The murder of IT

I’ve been quiet.

After I wrote the last post, I realized that I have no business talking about writing.

Fact is: I know squat.

About five months ago, bad things happened chez-Evans. Not to me, but to members of my family, which, in many ways, is far worse. I am this type of mother—Know this you bastard. Touch my kid and I’ll fucking haul your guts out through your lint-clogged navel.  I am this type of daughter-in-law—I promise, come hell or high water, I’ll always be there for you. And lastly, I believed myself as being this type of friend—Anytime, any reason, Babe.

Fact is: I’m not any of those things any more.

I told you that I was revising the first draft, right?  Well, the first part of the book was an easy revision, because it was written before IT. That’s how I refer to all the bad crap that’s gone down—IT.  And really, you’re going to like the first half of the book. But the second half—the part influenced by IT—unless I’m prepared to bleed through my pores, you’re not.

I’m not joking. I was sailing through revisions, all sparkly-debut-author, and then I saw IT on the page.  Oh shit. There it was. That moment I lost my mind. Thought I had everything under control , but my brain slipped away for a semi-permanent ciggie-break after the first paragraph on page 200. I’m not big on descriptors. Sufficient to say, it was a OMG! (yes, I did use an exclamation point) moment of deep despair.

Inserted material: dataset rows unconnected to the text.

We ran SevenNet-l3i5 (machine-learned potential) on Cr at the Nb position in A15 Nb3Ir (1 in every 24 substituted) and found that its substitution energy is 0.73 eV.

When the (100) surface of V5Mo7 in C2/m (6.5 Å film) is calculated with DFT (r2SCAN), the density of states within about 0.2 eV of the Fermi level is 1.080 states/eV per atom.

When SrMg2Zn2 in No. 139 is calculated with DFT (PBEsol), the volume is 23.4 Å³/atom.

When VNi2Al3 in P4/mmm is calculated with DFT (r2SCAN), the volume is 12.5 Å³/atom.

We ran PET-OMAD-S (machine-learned potential) on a neutral Te-on-S antisite in La8AsTe4S3 in R-3m (32-atom cell, from the pure elements) and found that its formation energy is 1.51 eV.

We ran hybrid DFT (HSE06) on a neutral In vacancy in InGaAl2N4 in Amm2 (32-atom cell) (remark: doubtful) and found that its calculated widest gap near the Fermi level is 0.805 eV.

When a neutral W antisite on the Mo site (site 2 of 2) in WTiMo2S8 in No. 156 (36-atom supercell, referenced to the pure elements) is calculated with DFT (r2SCAN) (remark: doubtful: it includes the strain energy of another functional's geometry), the formation energy is 0.19 eV.

We ran hybrid DFT (HSE06) on a neutral Ru antisite on the Ir site in La2RuIrP2O2 in No. 115 (32-atom supercell, referenced to the pure elements) (remark: doubtful: it includes the strain energy of another functional's geometry) and found that its formation energy is -0.28 eV.

When Bi at the Ga position in corundum-type gallium oxide (1 in every 16 substituted) is calculated with hybrid DFT (HSE06), the calculated widest gap near the Fermi level is 2.962 eV and the calculated gap between filled and empty levels is 2.962 eV. In experiments on undoped Ga2O3 (α, corundum, R-3c), the band gap is 5.1 eV.

We ran DFT (PBEsol) on Se substituting for S (site 4 of 4) in Nb6InS8 in P3 (6.25% Se) and found that its lattice constant a is 9.571 Å, its lattice constant c is 3.344 Å, its mean distance from the doped site to its 4 nearest neighbours is 2.614 Å and its change in volume per atom is 0.611 %.

When Bi substituting for Sn in HfCuSn in I4/mmm (1 in 10) is calculated with r²SCAN+rVV10, the substitution energy is 0.75 eV.

When a sheet of Sn5S2Se8 in C2/m (1 layer) is calculated with BEEF-vdW, the electron affinity is 5.36 eV.

We ran HISS on a neutral Rh antisite on the Ge site (site 1 of 3) in MgLa2Rh3Ge4 in No. 115 (30 atoms/cell) and found that its density of states within about 0.4 eV of the Fermi level is 0.460 states/eV per atom.

We ran EAM (force field) on the Co3Pt4Cu(110) surface in No. 123 (5.7-Å-thick slab) and found that its surface energy is 2.52 J/m2.

When the Hf2NiAsP(10-10) surface in No. 194 (9.8-Å-thick slab) is calculated with DFT (LDA), the work function is 3.90 eV.

We ran DFT (r2SCAN) on Ag at the Ca position in calcium orthostannate in No. 55 (1 in every 8 substituted) and found that its lattice constant a is 5.739 Å, its lattice constant b is 9.802 Å, its lattice constant c is 3.238 Å, its mean distance from the doped site to its 7 nearest neighbours is 2.449 Å and its change in volume per atom is -0.082 %.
Calculated properties

Cd2Hg2STe3 [Cm], (010) surface, 9.0 Å film
functional: r2SCAN+D3(BJ)
remark: doubtful: it includes the strain energy of another functional's geometry
surface energy σ: 0.30 J m⁻²

Ta2Mo9 [P-1, No. 2], (001) surface, 13.6 Å thick layer
functional: r2SCAN meta-GGA
E_vac − EF: 3.75 eV

Ti3Ni5 [P4/mmm, No. 123], (110) surface, 10.8 Å thick layer
functional: r2SCAN meta-GGA
surface energy σ: 1.99 J m⁻²

BaIr [R-3m], (11-20) surface, 6.5 Å film
functional: r2SCAN meta-GGA
density of states within about 0.2 eV of the Fermi energy: 0.585 states/eV per atom
near-EF spin polarization: 33.59 %
maximum site-projected spin moment: 0.280 Bohr magnetons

Computed values

Within r2SCAN, a neutral tantalum monovacancy (VTa) (6-fold site) in potassium tantalate (C2/c) (40-atom supercell) is found to have a net spin moment of the cell of 1 μB and a largest spin moment on one atom of 0.194 μB.

Within r2SCAN+rVV10, a phosphorus-on-sulfur substitution (PS) (5-fold site) in CsLiMgS2 (C2/m) (1 out of 12) is found to have a net spin moment of the cell of 1 μB and a largest spin moment on one atom of 0.502 μB.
First-principles data

Compound & System & Theory & Remark & Thermochemical onset at 0 K [eV] \\
\hline
Cl atom elimination from SiH$_2$ClI upon gas-phase electron capture to leave the SiH$_2$I⁻ anion & - & ωB97M-V//ωB97X-D3(BJ) & not checked against measurements & 2.38 \\
polar dissociation of an isolated CF$_3$CH$_2$OH molecule to CF$_2$CH$_2$OH⁺ and F⁻ by electron impact & parent molecule: 2,2,2-trifluoroethanol & r2SCAN-D4//ωB97X-D3(BJ) & not checked against measurements & 9.88 \\
reaction C$_2$F$_5$CN(g) + e⁻ → CF$_2$CF$_2$CN⁺(g) + F(g) + 2e⁻ & parent molecule: pentafluoropropionitrile & r2SCAN-D4//ωB97X-D3(BJ) & - & 14.63 \\
gas-phase EI fragmentation pathway TaHCl$_2$ + e⁻ → TaHCl + Cl⁺ + 2e⁻ & - & CCSD(T)//ωB97X-D3(BJ) & not checked against measurements; a ground state's spin is unsure & 18.17 \\
the gas-phase dissociative electron attachment e⁻ + ZrCpBr3 → ZrBr3 + Cp⁻ & - & ωB97M-V//ωB97X-D3(BJ) & not checked against measurements & 2.47 \\
process e⁻ + GeCl$_3$(NCO) → GeCl$_3$ + NCO⁻ (dissociative attachment, gas phase) & - & ωB97M-V//ωB97X-D3(BJ) & not checked against measurements & 0.37 \\
the gas-phase dissociative electron attachment e⁻ + Zr(NMe2)(OH) → Zr(OH)⁻ + NMe2 & - & PBE0-D3(BJ)//ωB97X-D3(BJ) & not checked against measurements; a ground state's spin is unsure & 3.17 \\
polar dissociation of an isolated TaH$_3$ molecule to TaH$_2$⁺ and H⁻ by electron impact & - & ωB97M-V//ωB97X-D3(BJ) & not checked against measurements & 9.79 \\
gas-phase dissociative ionization e⁻ + Mo(OEt) → Mo + OEt⁺ (rearranged) + 2 e⁻ & - & PBE0-D3(BJ)//ωB97X-D3(BJ) & not checked against measurements & 9.26 \\
gas-phase dissociative electron attachment e⁻ + Mo(dmae) → Mo⁻ + dmae & dmae: 2-dimethylaminoethoxo & r2SCAN-D4//ωB97X-D3(BJ) & not checked against measurements & 2.67 \\
dissociative electron attachment to gas-phase AlHF yielding H⁻ and AlF & - & r2SCAN-D4//ωB97X-D3(BJ) & not checked against measurements & 0.96 \\
gas-phase dissociative ionization e⁻ + Mo(NMe2) → Mo⁺ + NMe2 + 2 e⁻ & - & CCSD(T)//ωB97X-D3(BJ) & not checked against measurements & 9.32 \\
the gas-phase dissociative ionization e⁻ + AlOF2 → AlF2 + O⁺ + 2 e⁻ & - & CCSD(T)//ωB97X-D3(BJ) & not checked against measurements & 18.05 \\
the gas-phase dissociative ionization e⁻ + ZrClI → ZrCl + I⁺ + 2 e⁻ & - & CCSD(T)//ωB97X-D3(BJ) & not checked against measurements; includes a large, rough spin-orbit shift; a ground state's spin is unsure & 14.22 \\
gas-phase dissociative electron attachment e⁻ + PtMe3 → PtMe2⁻ + CH3 & - & PBE0-D3(BJ)//ωB97X-D3(BJ) & not checked against measurements & 0.45 \\
gas-phase dissociative electron attachment e⁻ + ZnMe(dmae) → Zn(dmae) + CH3⁻ & dmae: 2-dimethylaminoethoxo & ωB97M-V//ωB97X-D3(BJ) & not checked against measurements & 3.18 \\
gas-phase dissociative ionization e⁻ + AlCl(OSiMe3) → AlCl⁺ + OSiMe3 + 2 e⁻ & - & r2SCAN-D4//ωB97X-D3(BJ) & not checked against measurements & 12.79 \\
NO⁻ + Mo(CO)2 fragmentation channel in DEA to gaseous Mo(CO)2(NO) & - & B2GP-PLYP-D3(BJ)//ωB97X-D3(BJ) & not checked against measurements; spin-contaminated; a ground state's spin is unsure & 2.52 \\
gas-phase ion-pair formation e⁻ + ZnCp → Zn⁺ + Cp⁻ + e⁻ & - & B2GP-PLYP-D3(BJ)//ωB97X-D3(BJ) & not checked against measurements & 8.18 \\
gas-phase dissociative ionization e⁻ + C3H6 → allyl⁺ + H + 2 e⁻ & parent molecule: propene, allyl: allyl radical & ωB97M-V//ωB97X-D3(BJ) & - & 11.71 \\
gas-phase dissociative ionization e⁻ + n-C5H12 → nPr⁺ (rearranged) + C2H5 + 2 e⁻ & parent molecule: pentane & CCSD(T)//ωB97X-D3(BJ) & - & 11.01 \\
gas-phase electron-impact dissociative ionization MnO(OH)$_2$ + e⁻ → OH⁺ + MnO(OH) + 2e⁻ & - & CCSD(T)//ωB97X-D3(BJ) & not checked against measurements; some of this molecule's thresholds have a large triples correction; spin-contaminated & 16.34 \\
dissociation of gas-phase NI$_2$ on electron capture into neutral I and a loose fragment complex of overall formula NI⁻ & - & r2SCAN-D4//ωB97X-D3(BJ) & not checked against measurements & -0.08 \\
the gas-phase dissociative electron attachment e⁻ + AlMe2(NSi2H6) → AlMe2 + NSi2H6⁻ & - & r2SCAN-D4//ωB97X-D3(BJ) & not checked against measurements & 1.81 \\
{"formula": "Ba2YPd3Sb4", "sg": "P-4m2", "xc": "r²SCAN+rVV10", "d_NN(Pd–Sb) [Å]": 2.71, "d_NN(Y–Sb) [Å]": 2.96, "d_NN(Ba–Sb) [Å]": 3.61}
{"formula": "monoclinic CNb3Te3", "sg": "P2_1/m, No. 11", "xc": "r²SCAN", "d_NN(Nb–C) [Å]": 2.16, "d_NN(Nb–Te) [Å]": 2.76}
{"formula": "tetragonal CdS (cadmium(II) sulfide)", "sg": "I4/m, No. 87", "xc": "r²SCAN+rVV10", "d_NN(Cd–S) [Å]": 2.47}
{"formula": "beta-copper tetraborate", "xc": "r²SCAN", "d_NN(B–O) [Å]": 1.42, "d_NN(Cu–O) [Å]": 1.96}
{"formula": "CsSbBrF3", "sg": "P-1", "xc": "r²SCAN", "d_NN(Sb–F) [Å]": 1.95, "d_NN(Cs–F) [Å]": 3.00, "d_NN(Sb–Br) [Å]": 3.07}
{"formula": "monoclinic InSbSn", "sg": "Cm, No. 8", "xc": "r²SCAN+rVV10", "d_NN(Sn–Sb) [Å]": 2.96, "d_NN(In–Sn) [Å]": 3.01, "d_NN(In–Sb) [Å]": 3.03}
{"formula": "trigonal CeCl6KV", "sg": "P-31c, No. 163", "xc": "r²SCAN+U+rVV10", "d_NN(V–Cl) [Å]": 2.51, "d_NN(Ce–Cl) [Å]": 2.76, "d_NN(K–Cl) [Å]": 3.07}
{"formula": "orthorhombic ordered SrHf0.25Ti0.75O3", "sg": "Cmmm, No. 65", "xc": "r²SCAN", "d_NN(Ti–O) [Å]": 1.90, "d_NN(Hf–O) [Å]": 1.99, "d_NN(Sr–O) [Å]": 2.68}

Fact is: I didn’t handle meeting IT that well at all.

If I had big writing chops, IT wouldn’t have showed. But, as it turns out, my skill level is pedestrian. (This is when my agent, the very fabulous Deidre Knight has her own version of a hissy-fit. I can almost hear her—“You don’t realize what you have!”) Well, my dear, dear, Deidre, what I have here is a pile of crap.

I’ve been de-crapping for the last 3 weeks, and I’m proud to say, that much of the nasty is gone. But I’ve got another  90 pages to render environmentally safe.  How am I going to do that while still being a good mother, a good daughter-in-law, and a good friend?

Fact is:  Screw my family, screw my friends. I’ll sweat blood through my pores.

I will do my best to deliver a good book. Because I’m 5(lying here) some odd years old. Which means I’m too freakin’ old, too freakin’ tired of subterfuge, too desperate not to go into that dark night without a raised fist, and too co-dependant not to want to please my editor.

To rectify IT, I’ve thrown all my other identities under the bus.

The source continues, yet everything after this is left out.